CBS Corp. on Monday (10/4) priced a debt offering of $300 million of 4.30% senior notes due 2021 and $300 million of 5.90% senior notes due 2040. Some of the proceeds from the combined $600 million in bond sales will be used to fund the $250 million buyback, with the rest going to “general corporate purposes.
Moody’s Investors Service assigned a Baa3 rating to the new issues, the same rating as the previous bond issue by CBS. Baa3 is the lowest investment grade credit rating at Moody’s.
Moody’s noted the plan to use some of the proceeds for the announced $250 million bond buyback tender. “Additionally, Moody’s expects that CBS will use the remaining proceeds to fund an anticipated call of its $335 million 7.25% senior notes due 06/30/51. The transactions will be essentially leverage-neutral and will have no impact on the company’s debt-to-EBITDA leverage ratio and its Baa3 senior unsecured rating. However, in Moody’s opinion, the refinancing positively affects CBS’s interest costs and debt maturities and demonstrates the company’s commitment to maintaining solid liquidity and a manageable maturity profile,” the ratings agency said.
Indeed, just a few hours later CBS Corp. announced that it would call for redemption all of those 7.25% senior notes due 2051 on November 5, 2010 – 41 years before they would come due.

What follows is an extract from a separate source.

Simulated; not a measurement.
{"formula": "LaPd2As2", "space_group": "I4/mmm", "property": "sound speeds, the Debye temperature, and rough estimates of the thermal conductivity", "method": {"name": "Christoffel's equation for sound, starting from the crystal as relaxed in SCAN", "program": "VASP 6.6.1", "run_in": "SCAN", "by_quantity": ["Debye temperature, longitudinal speed of sound, transverse speed of sound: SCAN, from the elastic constants"], "in_general": "The elastic constants, from strained cells in the ground state's own method, give the speeds and the Debye temperature. Cahill's model gives the conductivity of a glass, and Slack's formula a rough one for the crystal, with no scattering calculated and the anharmonicity guessed from Poisson's ratio. In our test on 51 measured crystals, with r²SCAN's elastic constants, Slack's was typically off by a factor of 2.6, either way. The ground state's own program gives the stresses. Our own scripts fit the elastic constants to them, and apply the published formulas."}, "structure": {"cell": {"a": 4.319, "c": 10.367}, "sites": [["La", "2a", 0, 0, 0], ["Pd", "4d", 0, 0.5, 0.25], ["As", "4e", 0, 0, 0.3773]], "relaxed_in": "SCAN", "starting_structure": "a calculated one from the Materials Project"}, "values": {"longitudinal_sound_speed_of_a_polycrystal_in_km/s": 4.42, "shear_sound_speed_of_a_polycrystal_in_km/s": 2.16, "Debye_mean_of_the_sound_speeds_in_km/s": 2.41, "highest_sound_speed_in_any_direction_in_km/s": 4.63, "lowest_sound_speed_in_any_direction_in_km/s": 1.74, "acoustic_impedance_of_a_polycrystal_in_MRayl": 38.1, "Debye_temperature_from_the_elastic_constants_in_K": 268, "least_lattice_thermal_conductivity_at_300_K_by_Cahill's_model_in_W/(m_K)": 0.63, "lattice_thermal_conductivity_at_300_K_by_Slack's_formula_in_W/(m_K)": null}, "notes_on_the_results": {"notes": ["Sound, from the elastic constants by VASP's SCAN: in a polycrystal 4.42 km/s lengthwise and 2.16 in shear, from a bulk modulus of 115 GPa, a shear modulus of 40.3 GPa and a density of 8.61 g/cm³. Its acoustic impedance is 38.1 MRayl.", "The three waves' speeds in km/s are 4.51, 2.44 and 1.85 along a; 4.23, 2.44 and 2.44 along c. Over all directions they range from 1.74 to 4.63.", "Debye temperature: 268 K, from a mean speed of 2.41 km/s, which is over the single crystal's directions and weights the slowest waves most.", "Cahill's model gives 0.63 W/(m K) at 300 K for the conductivity that its lattice would have as a glass, which is roughly the least that it could have.", "In SCAN it is a metal, whose electrons carry and scatter heat, so Slack's estimate is left out."]}, "run_times": {"this_calculation": ["The learned potential PET-OMat, finite-difference Hessian to precondition DFT's relaxation, 4 runs (5 atoms): 9 to 10 s each on 4 vCPUs (Intel Xeon), summing to 38 s.", "VASP, SCAN relaxation in a fixed cell for the elastic constants, 4 runs (5 atoms, 16×16×16 k-mesh): from 9.0 min (2 steps) to 4.0 h (16 steps) on 32 vCPUs (AMD EPYC), summing to 8.0 h.", "Together these used 255 vCPU-hours."]}}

“CBS’s Baa3 senior unsecured debt ratings are supported by its leadership position in the media and advertising industry – as indicated by its significant revenue scale, a very valuable asset base of large market businesses and iconic brands in each of its segments, and stable double-digit operating margins. The rating reflects CBS’s relatively high exposure to cyclical economic swings, its moderately leveraged balance sheet with debt-to-EBITDA of 4.0x (as of 6/30/2010, incorporating Moody’s standard adjustments), which we anticipate will continue to decline over the intermediate term to pre-recession levels (to under 4.0x), which we expect will solidly position the company in the Baa3 rating category,” Moody’s said in its rating announcement.